Low soil fertility and high salt content take their toll, as do winds that erode, exposing roots and drying everything further than the natural low moisture retention of the sandy soil. Build-ups of sand bury plants partly or totally. All these hazards leave their marks on plants, on all living species and affect their mortality.
Yet life as a collective force, as the strongest warrior of all, is not affected by its casualties. Nature tests all accessible limits relentlessly. It deposits something alive close to every manageable extreme and every borderline of existence, for life is extensive as well as intensive.
Once the heroic pioneer species has stabilised the terrain, claiming it on behalf of plants of the world without a word or thought, things get a little easier. By adding humus to the soil from plant bodies of many past generations, the way is cleared for the slightly less tough types to join. They help tame the spot a little further until collective, gradual victories turn bare patches green, oblivious of the time-frame.
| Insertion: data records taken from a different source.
According to PET-OMat-S (machine-learned potential), MgZnHg2SeTe3 in Aem2 has a volume of 32 Å³ per atom. At the PBEsol level, barium strontium manganese oxide (BaSrMnO4) in I4mm (remark: doubtful) shows a mean electron effective mass of 0.39 electron masses. According to PET-OMat-S (machine-learned potential), the Fe-Rh-Pd compound Fe4RhPd3 in P4/mmm has a shear modulus (Hill average) of 70.43 GPa, a Young's modulus (Hill average) of 181.3 GPa, an elastic constant C11 of 251.2 GPa, an elastic constant C12 of 32.58 GPa, an elastic constant C13 of 124.9 GPa and an elastic constant C33 of 228.3 GPa. At the SG4 level, cesium lithium rhodium fluoride (Cs2LiRhF6) in Fm-3m shows a mean electron effective mass of 2.53 electron masses. According to PBEsol, the Ta-Mn-Ni compound Ta5Mn4Ni in P4/mmm has a volume of 14 Å³ per atom. According to r²SCAN, the Re-Ni-Sn compound ReNiSn in P-43m has a density of states within about 0.4 eV of the Fermi level of 0.787 states/eV per atom, a spin polarisation near the Fermi level of 4.51 %, a largest spin moment on one atom of 1.070 μB and an energy relative to the F-43m order of 22.72 meV/atom. According to r²SCAN, the Fe-Ag-In compound FeAg12In3 in P4/mmm has a formation energy of 0.1 eV per atom. At the optB88-vdW level, calcium dicarbide (CaC2) in I4/mmm (biaxially strained by +3% in the (001) plane) shows a hole mass (harmonic mean over directions) of 2.447 m_e, an energy relative to the unstrained cell of 10.60 meV/atom and a mean in-plane stress, positive in tension of 3.307 GPa.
First-principles data

compound & space group & case & method & remark & result \\
\hline
GeBiSb$_3$S$_7$ & P3m1 & - & rev-vdW-DF2 & - & density ρ 5.038 g/cm3; mean nearest-neighbour distance 2.719 Å; a 3.922 Å; c lattice constant 21.56 Å; mean radius of the first coordination shell around the sulfur site 2.790 Å \\
delafossite CuInO$_2$ & R$\bar{3}$m & +1.6% biaxial strain in the (11-20) plane & PBEsol+D3(BJ) & doubtful & mean biaxial stress (tension positive) 4.337 GPa \\
TiSn2GeS4Se4 & C2, monoclinic & - & DFT-PBEsol & - & average volume per atom 26.9 Å3/atom \\
Ti3MoSi4 & Pmmm & - & DFT-PBE & - & average DOS within approximately ±0.2 eV of the Fermi level 0.599 states/eV per atom \\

DFT results

r²SCAN with independent particles and HSE06's gap predicts that Cs3AlO3 (P21/c) (gap: HSE06, wavelength: 589, thickness: 500) has a spread of the onset of absorption between polarisations of 0.40 eV, an absorption coefficient at 589 nm of 0.00 per μm, a limiting solar efficiency of a film 500 nm thick of 0.0 %, an electronic permittivity by independent particles of 3.08 and a Abbe number of 31.5.
r²SCAN predicts that Ag$_{2}$HgS$_{4}$Si (I$\bar{4}$2m, tetragonal) has a bulk modulus of 63 GPa.
r²SCAN+rVV10 with the gap of HSE06, with independent particles gives Cd$_{3}$In$_{2}$Se$_{6}$ (R3, rhombohedral) a highest principal long-wave refractive index of 2.54 and an energy of the single oscillator that stands for its dispersion of 4.7 eV.
r²SCAN predicts that O$_{13}$Sc$_{2}$Zr$_{5}$ (R3, rhombohedral) (remark: without LO-TO splitting) has a highest zone-center phonon of 753 cm-1.
DD-RSH-CAM with spin-orbit coupling predicts that Hf$_{5}$K$_{4}$O$_{12}$ (P$\bar{3}$m1, trigonal) has a calculated excess of the least direct gap over the band gap by DD-RSH-CAM of 0.00 eV.
r²SCAN gives AgAsO2 (Pbca) a density of 5.26 g/cm³, an energy above competing phases of 69 meV/atom and a cohesive energy of 3.72 eV/atom.
r²SCAN gives Sc4PtTe (Pnma) a bulk modulus of 81 GPa.
r²SCAN predicts that Ca3Ge3V2O12 (Ia-3d) (remark: the magnetic order is undecided) has a magnetic moment of 0.00 μB/atom.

First-principles data

gaseous SrS, name: strontium monosulfide by binary-encounter-Bethe (BEB) theory on Hartree-Fock orbitals with an ωB97M-V threshold (remark: not checked against measurements) => peak electron-impact total ionization cross section (TICS) 14.4 Å², electron energy at the ionization cross section maximum 36 eV
gaseous ScCl2I, name: dichloroiodoscandium by binary-encounter-Bethe (BEB) theory on Hartree-Fock orbitals with an ωB97M-V threshold (remark: not checked against measurements; Hartree-Fock's electronic state may differ from DFT's) => peak electron-impact total ionization cross section (TICS) 14.2 Å², electron energy at the ionization cross section maximum 64 eV
gaseous Si(GeH3)Cl3, name: trichloro(germyl)silane by binary-encounter-Bethe (BEB) theory on Hartree-Fock orbitals with an ωB97M-V threshold (remark: not checked against measurements) => peak electron-impact total ionization cross section (TICS) 15.8 Å², electron energy at the ionization cross section maximum 68 eV
gaseous Be(OH), name: hydroxoberyllium by binary-encounter-Bethe (BEB) theory on Hartree-Fock orbitals with an ωB97M-V threshold (remark: not checked against measurements) => peak electron-impact total ionization cross section (TICS) 3.82 Å², electron energy at the ionization cross section maximum 70 eV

## Co5MoTi6(100) slab in Immm
r²SCAN results
E_surf: 2.39 J m⁻²

## MgSc2S4 in Fd-3m, (100) surface
r²SCAN results
E_surf: 0.62 J m⁻²

## CrO6ReSr(11-21) slab in P312
r²SCAN results
E_surf: 0.88 J m⁻²

## N6SmTi4(130) slab in Cmcm
r²SCAN results
E_surf: 1.29 J m⁻²

## GaPdSm(101) slab in Pnma
r²SCAN results
E_surf: 1.07 J m⁻²

## Nb2Ta3(103) slab in I4/mmm
r²SCAN results
E_surf: 2.55 J m⁻²

## Ti10O13 in C2/m, (10-1) surface
r²SCAN results
E_surf: 1.23 J m⁻²

## iron mononitride (FeN) in F-43m, (331) face
r²SCAN results
remark: may be polar
E_surf: 1.75 J m⁻²

## Fe4GaMn(11-20) slab in P3m1
r²SCAN results
E_surf: 1.93 J m⁻²

## Sc2CSb in P63/mmc, (0001) surface
r²SCAN results
E_surf: 1.55 J m⁻²

## Be2GeP4Sn(213) slab in I-4
r²SCAN results
remark: may be polar
E_surf: 1.21 J m⁻²

## CoGe4Mn(102) slab in I4/m
r²SCAN results
E_surf: 0.80 J m⁻²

Some species don’t make it for too long but leave something as transition contributors, adding to the rich history sometimes traceable in science. Over time, suitable kinds of new plants arrive to dominate, given the conditions of their era. All or some of them may be locally shaped and honed to meet new requirements and procreate. Thus life adopts new shapes and processes, each stage and form a springboard for further adventures of becoming. It all may even assume meaning, or rather meanings, if there are people around to invent them.
Strong in certain dimensions, fragile and delicate in others, ecologies are vulnerable, be they sparsely covered coastal dunes or imposing tropical forests. Human intervention can destroy vegetation, has become destroyer-in-chief on earth. A niche landscape may be lost in one human visit that took countless generations of plants to establish, giving their all.